Cabrera and Ibarra therefore knew each other and worked together. Moreover, in
the cards of Cabrera was also found the original design for the engraving of
the title, a sign that there was even a transfer of documents from the cards of
the erudite to the ones of the painter. In addition, it must be added that
Ibarra participated - as mentioned above – to the activities of the Academies
of which we have very little evidence, but which, in the opinion of both Soto and
Mues were the underpinning habitat that gave rise to the translation of the Main Art. Mues stopped short of
proposing a possible date of the translation, which - in his opinion - dated
back to around 1745 (p. 82).
The frontispiece of Escudo de armas de México Fonte: https://books.google.it/books?id=-kdIGpzZcVwC&printsec=frontcover&hl=it&source=gbs_ge_summary_r&cad=0#v=onepage&q&f=false |
These are however
all hints not supported by objective data. Clearly there is still much to be
still said on the subject.
Meanwhile, I
would like to think that the almost completely unknown treatise of Francesco
Lana made the journey from Brescia to Mexico City not on a ship, but on one of
those "airships" that the Jesuit designed in his writings, the one and
only aspect for which, even today, he is known to the public.
NOTES
[27] Myrna Soto, El
Arte Maestra. Un tratado de pintura novohispano. Prologue by Guillermo Tovar de Teresa, Mexico
City, Universidad Nacional Autonoma de Mexico, 2005. I tried to get hold of the
work by writing at least seven e-mails to several contacts of the UNAM. Unfortunately,
I never received any response. Moreover, the book cannot be bought even on the
Mexican site of Amazon. So I was forced to read only the sections of the volume
which are available on Google Books (around seventy pages at the start of the
book, which include the prologue of Tovar de Teresa and much of the
introductory essay by Myrna Soto).
[28] El Arte Maestra:
traducción novohispana de un tratado pictórico italiano. Estudio introductorio
y notas de Paula Mues Orts. Museo de la Basilica de Guadalupe, 2006. The book is available online on the Academia.edu page of the scholar. Moreover,
she was so kind to send me a paper copy, for which I am much grateful.
[29] This
is shown by the fact that both Myrna Soto and Guillermo Tovar de Teresa (in
good faith) credited the manuscript as original.

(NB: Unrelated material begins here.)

Approximate values from a learned model for materials that may not exist (not simulated directly)

1. Sn<sub>18</sub>GaSc<sub>30</sub>Si<sub>5</sub> [P-1, #2]: ML-DFT (r2SCAN) B<sub>0</sub> 78 GPa
2. GaAgBa<sub>2</sub>N [P2<sub>1</sub>/m, #11]: ML-DFT (r2SCAN) B<sub>0</sub> 32.9 GPa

[30] Francesco Lana Terzi. Prodromo all’Arte Maestra. Edited by Andrea Battistini, Milan, Longanesi Publishers, 1978. p. 45.
[31] I would
like to recall that the Kingdom of New Spain at the time included much of
the current southern states of the USA, Mexico and entire Central America, and
territories which were in turn very far, like the Philippines.
[32] Francesco Lana Terzi. Prodromo all’Arte Maestra... quoted. p. 263.